I've explained my position. You ask is it right we should always do good. Now that's an incredibly open ended question. Because what is right is almost always dependent upon the circumstances. In some cases one action may be correct and in another it might be considered wrong (hence the Trolley Problem where we an investigate this). Some Christians will take a deontological view in that some things are wrong in themsleves. So no circumstances need be considered. I don't agree with that. Circumstances dictate your actions.
I know. And because you believe what we should do
can be dictated, as a factual matter, you're on board with objective morality, just like I said months ago. If morality is subjective, then "should" and "ought" are essentially meaningless. You can't have factual statements with meaningless terms.
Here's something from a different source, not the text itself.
DFT results

With PBEsol, we obtain for intermetallic La2CoAg (space group P21/m, no. 11) (under uniaxial strain of -0.75% in the [010] direction) a cell volume per atom of 24.1 Å³/atom.
With SOGGA, we obtain for Fe3Co3PdNi5 (space group Pmm2) a near-Fermi-level density of states (DOS, window half-width ≈ 0.4 eV) of 0.847 states/eV per atom, a DOS spin polarization near EF of -52.79 % and a largest on-site spin moment of 2.841 Bohr magnetons.
With r2SCAN, we obtain for gadolinium cobalt germanide (GdCoGe3) (space group Pmn21, no. 31) a near-Fermi-level density of states (DOS, window half-width ≈ 0.2 eV) of 0.342 states/eV per atom, a DOS spin polarization near EF of -9.82 %, an arithmetic mean of the Voigt and Reuss shear moduli of 60.60 GPa, a Hill Young's modulus EH of 151.5 GPa, a largest on-site spin moment of 7.068 Bohr magnetons and a relative total energy (I4mm phase taken as zero) of 41.96 meV/atom.
Calculations on intermetallic Ni9InSn2 (space group P4/mmm, no. 123) with r2SCAN (remark: doubtful) yield a cell volume per atom of 12.6 Å³/atom.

As regards objective morality, we need to consider the facts relating to the act. And they must be indisputable. And that is the point where we have a problem. A single fact must stand alone. It must be absolutely true or false. And in some cases, that is not the case.
Some facts will always be completely unknown to us, and yet they are still objective facts. Indisputable is not a criteria for objective. And sure, fine, circumstances dictate what the right thing to do is according to you. That just means that
in these exact circumstances the right thing to do is this, and
in those exact circumstances the right thing to do is that, and so forth. Maybe some circumstances cause there to be
no right thing to do, that still doesn't mean you aren't speaking objectively. That sort of situation would be akin to someone asking, "Which is greater, four or four?", to which the objectively correct response is, "neither, they're equal". And you never stop speaking objectively.
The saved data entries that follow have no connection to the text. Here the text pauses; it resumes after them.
Calculations on TaMn$_{2}$Al (Fm$\bar{3}$m, cubic) with DFT (PBEsol) yield a net magnetic moment μ of 0.50 μ_B/atom.
With HISS, we obtain for a (100)-oriented film of SrMnRhGe$_{2}$ (roughly 8 Å in thickness, outermost Mn sites occupied by Ti) a net magnetic moment μ of 0.50 μ_B/atom.
With DFT (PBEsol), we obtain for Mn2Pt6Ni (Fmmm) (remark: not the ground state) a net magnetic moment μ of 0.92 μ_B/atom.
Calculations on CoCu$_{2}$ (P2/m, monoclinic) with HSEsol yield a net magnetic moment μ of 0.70 μ_B/atom.
With DFT (r2SCAN), we obtain for a (110) film of Ti2VSn (about 12 Å thick (on the ordered crystal's own axes), with Pb for the outermost Sn) (remark: doubtful: the cells may be in different spin or electronic states, so their differences needn't come from the stated change) a net magnetic moment μ of 0.40 μ_B/atom.
Calculations on a (0001)-oriented Ti$_{3}$Pd$_{4}$In$_{2}$ surface (P$\bar{3}$m1, trigonal) (film thickness 8.5 Å) with DFT (r2SCAN) (remark: doubtful) yield a net magnetic moment μ of 0.04 μ_B/atom.
Calculations on a (1 1 0)-oriented TiCrMnAl surface (F$\bar{4}$3m, cubic) (film thickness 4.2 Å) with DFT-LDA (remark: doubtful) yield a net magnetic moment μ of 1.21 μ_B/atom.
With WC, we obtain for a (0001)-oriented Fe$_{3}$In surface (P6$_{3}$/mmc, hexagonal) (film thickness 8.4 Å) a net magnetic moment μ of 1.81 μ_B/atom.
With DFT (PBEsol), we obtain for a (1 0 0)-oriented Fe$_{5}$Ga surface (Cmmm, orthorhombic) (film thickness 3.9 Å) a net magnetic moment μ of 1.99 μ_B/atom.
With r2SCAN+rVV10, we obtain for a (1 0 0)-oriented Fe$_{2}$Co$_{5}$Si surface (Pbam, orthorhombic) (film thickness 12.0 Å) a net magnetic moment μ of 1.73 μ_B/atom.
Calculations on CoNi$_{5}$ (P2/m, monoclinic) with vdW-DF-cx yield a net magnetic moment μ of 0.79 μ_B/atom.
Calculations on BaSrZrMnO$_{6}$ (F$\bar{4}$3m, cubic) with LDA+U (remark: not the ground state) yield a net magnetic moment μ of 0.30 μ_B/atom.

Just the idea that morality
can have factual statements about "should" and "ought" makes it objective. You want to point out that it's complicated and messy and sometimes we won't even know for sure what the right choice is, that's fine. You want to point out that
sometimes there might not even be a right answer, that's fine too. Zippy ascribes to objective morality and he agrees with you.
None of that precludes an objective morality. If there is
ever a right or wrong act to choose, then morality is objective.
You, like so many other people here, are confusing
relative with
subjective. Morality can be relative to circumstances and still be objective. Subjective means that there is
no right or wrong at all. Subjective means that it is akin to taste, like flavors of whiskey. If you don't think morality is analogous to taste as you've said, then you don't think morality is subjective. Think whatever you want to think, just get your label right, please.